An opaque object holding encoded text.
An ASText object represents a Unicode string. ASText objects can also be used to convert between Unicode and various platform-specific text encodings, as well as conversions between various Unicode formats such as UTF-16 or UTF-8. Since it is common for a Unicode string to be repeatedly converted to or from the same platform-specific text encoding, ASText objects are optimized for this operation. For example, they can cache both the Unicode and platform-specific text strings.
There are several ways of creating an ASText object depending on the type and format of the original text data. The following terminology is used throughout this API to describe the various text formats:
| Text Format | Description |
| Encoded | A multi-byte string terminated with a single 0 character and coupled with a specific host encoding indicator. On Mac OS, the text encoding is specified using a script code. On Windows, the text encoding is specified using a CHARSET code. On UNIX the only valid host encoding indicator is 0, which specifies text in the platform's default Roman encoding. On all platforms, Asian text is typically specified using multi-byte strings. |
| ScriptText | A multi-byte string terminated with a single 0 character and coupled with an ASScript code. This is merely another way of specifying the Encoded case; the ASScript code is converted to a host encoding using ASScriptToHostEncoding(). |
| Unicode | Text specified using UTF-16 or UTF-8. In the UTF-16 case, the bytes can be in either big-endian format or the endian-ness that matches the platform, and are always terminated with a single ASUns16 0 value. In the UTF-8 case, the text is always terminated with a trailing 0 byte. Unicode usage in this case is straight Unicode without the 0xFE 0xFF prefix or language and country codes that can be encoded inside a PDF document. |
| PDText | A string of text pulled out of a PDF document. This will either be a big-endian Unicode string pre-appended with the bytes 0xFE 0xFF, or a string in PDFDocEncoding. In this case, the Unicode string may have embedded language and country identifiers. ASText objects strip language and country information out of the PDText string and track them separately. See below for more details. |
ASText objects can also be used to accomplish encoding and format conversions; you can request a string in any of the formats specified above. In all cases the ASText code attempts to preserve all characters. For example, if you attempt to concatenate two strings in separate host encodings, the implementation may convert both to Unicode and perform the concatenation in Unicode space.
When creating a new ASText object or putting new data into an existing object, the implementation will always copy the supplied data into the ASText object. The original data is yours to do with as you wish (and release if necessary).
The size of ASText data is always specified in bytes. For example, the len argument to ASTextFromSizedUnicode() specifies the number of bytes in the string, not the number of Unicode characters.
Host encoding and Unicode strings are always terminated with a NULL character (which consists of one NULL byte for host encoded strings and two NULL bytes for Unicode strings). You cannot create a string with an embedded NULL character, even using the calls which take an explicit length parameter.

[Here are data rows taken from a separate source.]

Computed values

1. Ga3IO8 [P2]: optB86b-vdW net moment 0.00 μB per atom
2. Na7Ba8AgTe8F8 [P-42m]: r2SCAN+rVV10 net moment 0.00 μB per atom
3. CsTa3SnSb2 [C2/m]: r2SCAN+rVV10 net moment 0.00 μB per atom
4. Li8Ba3Ca3Si4N12 [P2]: DFT (r2SCAN) net moment 0.00 μB per atom
5. ZnAl4SiAs6 [I-42d]: HSEsol net moment 0.00 μB per atom
6. KY2AgO4 [P-3m1]: DFT (r2SCAN) net moment 0.00 μB per atom
7. BiInF8 [C2/m]: HSE06+D3 net moment 0.00 μB per atom
8. Sr4Co3IO12 [R-3]: r2SCAN+U net moment 0.00 μB per atom
9. CaCu16In8B7Se31Br [P1]: r2SCANh net moment 0.00 μB per atom
10. CsRh8Be2Al4Te2 [P4/mmm]: DFT (r2SCAN) net moment 0.00 μB per atom
11. Zr9SnTe17 [P3m1]: DFT (r2SCAN) net moment 0.00 μB per atom
12. Ba24ThZr2RuO32 [P4/mmm]: r2SCANh (remark: the magnetic order is undecided) net moment 0.07 μB per atom
13. almandine garnet Fe3Al2Si3O12: hybrid DFT (HSE06) (remark: the magnetic order is undecided) net moment 0.20 μB per atom
14. MgSc2SnO6 [R-3]: DFT (r2SCAN) net moment 0.00 μB per atom
15. BiAl(AsO3)(BO3) [P21]: DFT (r2SCAN) net moment 0.00 μB per atom
16. niobium oxide phosphate (NbO(PO4)) [P212121]: r2SCAN+rVV10 net moment 0.00 μB per atom
17. LiBeN [Cmce]: DFT (r2SCAN) net moment 0.00 μB per atom
18. ThSnO2F2 [P4mm]: optB86b-vdW net moment 0.00 μB per atom
19. CsLuSi4Te10 [I-4]: DFT (r2SCAN) net moment 0.00 μB per atom
20. Hf4Ta8CuC10 [P2/m]: DFT (r2SCAN) net moment 0.00 μB per atom
21. titanium(IV) oxide-II [Pbcn]: r2SCAN+rVV10 net moment 0.00 μB per atom
22. NaSnSb2 [I-42d]: DFT (r2SCAN) net moment 0.00 μB per atom
23. aluminum orthotantalate (AlTaO4) [Cmmm]: PBE0 net moment 0.00 μB per atom
24. Ni13Ir3 [Amm2]: DFT (r2SCAN) net moment 0.76 μB per atom
25. Mg6ScZr5N12 [P2/m]: DFT (r2SCAN) net moment 0.00 μB per atom
26. CeSiO4 [I41/amd]: DFT (r2SCAN) net moment 0.00 μB per atom
27. Ta2Cu2CS2 [P-3m1]: DFT (r2SCAN) net moment 0.00 μB per atom
28. KW3Te3 [P63/m]: r2SCAN+rVV10 net moment 0.00 μB per atom
29. ScIn3O6 [Ia-3]: DFT (r2SCAN) net moment 0.00 μB per atom
30. La47MgNi15N [Cm]: DFT (r2SCAN) (remark: the magnetic order is undecided) net moment 0.01 μB per atom
31. Ca3V17O20 [R-3m]: r2SCAN+U net moment 0.07 μB per atom
32. CsLiCdGeP4 [I-4]: r2SCAN+rVV10 net moment 0.00 μB per atom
Calculated properties

crystal & space group & functional & E$_{f}$ [eV/atom] \\
\hline
Sr$_{2}$TiPtO$_{6}$ & I4/m & RPA@r²SCAN & -2.54 \\
HfS & I4$_{1}$md & LDA & -1.78 \\
Ca$_{3}$AsFBr$_{2}$ & P4/mmm & SevenNet-0 (machine-learned potential) & -2.09 \\
TaTiMo$_{2}$P$_{4}$ & Pmm2 & mBEEF & -0.79 \\
GaInNAs & Pmn2$_{1}$ & rev-vdW-DF2 & -0.15 \\
Mo3WO12 & P1 & r2SCAN & -2.13 \\
BeZn$_{2}$O$_{3}$ & Imm2 & SCAN+rVV10 & -2.09 \\
MgHg$_{6}$Se$_{5}$Te$_{2}$ & R3m & N12 & -0.24 \\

Compound  Symmetry  Case  Functional  Result
LiPd4GeSi  P4/mmm  -  r2SCAN+rVV10  density 8.86 g cm⁻³; energy above the lowest-energy combination of other phases 50 meV per atom; cohesive energy per atom 4.62 eV per atom; Fermi-level density of states 0.32 per eV per atom
Y3ThN3F2  R3m  -  r2SCAN  density 7.20 g cm⁻³; cohesive energy per atom 6.39 eV per atom; Fermi-level density of states 0.23 per eV per atom
ThI2Br2  C2/m  -  r2SCAN+D4  density 5.27 g cm⁻³; energy above the lowest-energy combination of other phases 32 meV per atom
CsNi27Ge9Te18  P-6m2  -  r2SCAN+rVV10  density 6.06 g cm⁻³; energy above the lowest-energy combination of other phases 52 meV per atom; cohesive energy per atom 4.15 eV per atom; Fermi-level density of states 0.50 per eV per atom
KNaAl2Te2Se2  C2/c  -  r2SCAN+rVV10  density 3.61 g cm⁻³; energy above the lowest-energy combination of other phases 20 meV per atom; cohesive energy per atom 3.56 eV per atom
Na3Cu26  P21/m  -  r2SCAN+rVV10  density 7.24 g cm⁻³; energy above the lowest-energy combination of other phases 34 meV per atom; cohesive energy per atom 3.79 eV per atom; Fermi-level density of states 0.29 per eV per atom
Na3Ba4AgTe4F4  P-42m  -  r2SCAN+rVV10  density 5.18 g cm⁻³; energy above the lowest-energy combination of other phases 14 meV per atom; cohesive energy per atom 4.26 eV per atom
PrHg3Te  Cmcm  -  r2SCAN  density 10.27 g cm⁻³; energy above the lowest-energy combination of other phases 20 meV per atom; Fermi-level density of states 0.33 per eV per atom
NaSc2Al7C7  P-6m2  -  r2SCAN  density 3.12 g cm⁻³; energy above the lowest-energy combination of other phases 39 meV per atom; cohesive energy per atom 5.54 eV per atom
SrIrO3  Pnma  no spin  r2SCAN  density 8.01 g cm⁻³; cohesive energy per atom 5.28 eV per atom; Fermi-level density of states 0.465 per eV per atom
NbW2Se2S3Cl  R3m  -  r2SCAN+rVV10  density 7.16 g cm⁻³; energy above the lowest-energy combination of other phases 26 meV per atom; cohesive energy per atom 5.38 eV per atom
Sr6ThO8  Fm-3m  -  r2SCAN  density 5.30 g cm⁻³; energy above the lowest-energy combination of other phases 71 meV per atom; cohesive energy per atom 5.78 eV per atom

The Getxxx calls return pointers to data held by the ASText object. You cannot free or manipulate this data directly. The GetxxxCopy calls return data you can manipulate and that you are responsible for freeing.
An ASText object can have language and country codes associated with it. A language code is a 2-character ISO 639 language code. A country code is a 2- character ISO 3166 country code. In both cases the 2-character codes are packed into an ASUns16 value: the first character is packed in bits 8-15, and the second character is packed in bits 0-7. These language and country codes can be encoded into a UTF-16 variant of PDText encoding using an escape sequence. See the description of "Common Data Structures" in ISO 32000-1:2008, Document Management-Portable Document Format-Part 1: PDF 1.7, section 7.9, page 84.
You can find this document on the web store of the International Standards Organization (ISO).
The ASText calls will automatically parse the language and country codes embedded inside a UTF-16 PDText object, and will also author appropriate escape sequences to embed the language and country codes (if present) when generating a UTF-16 PDText object.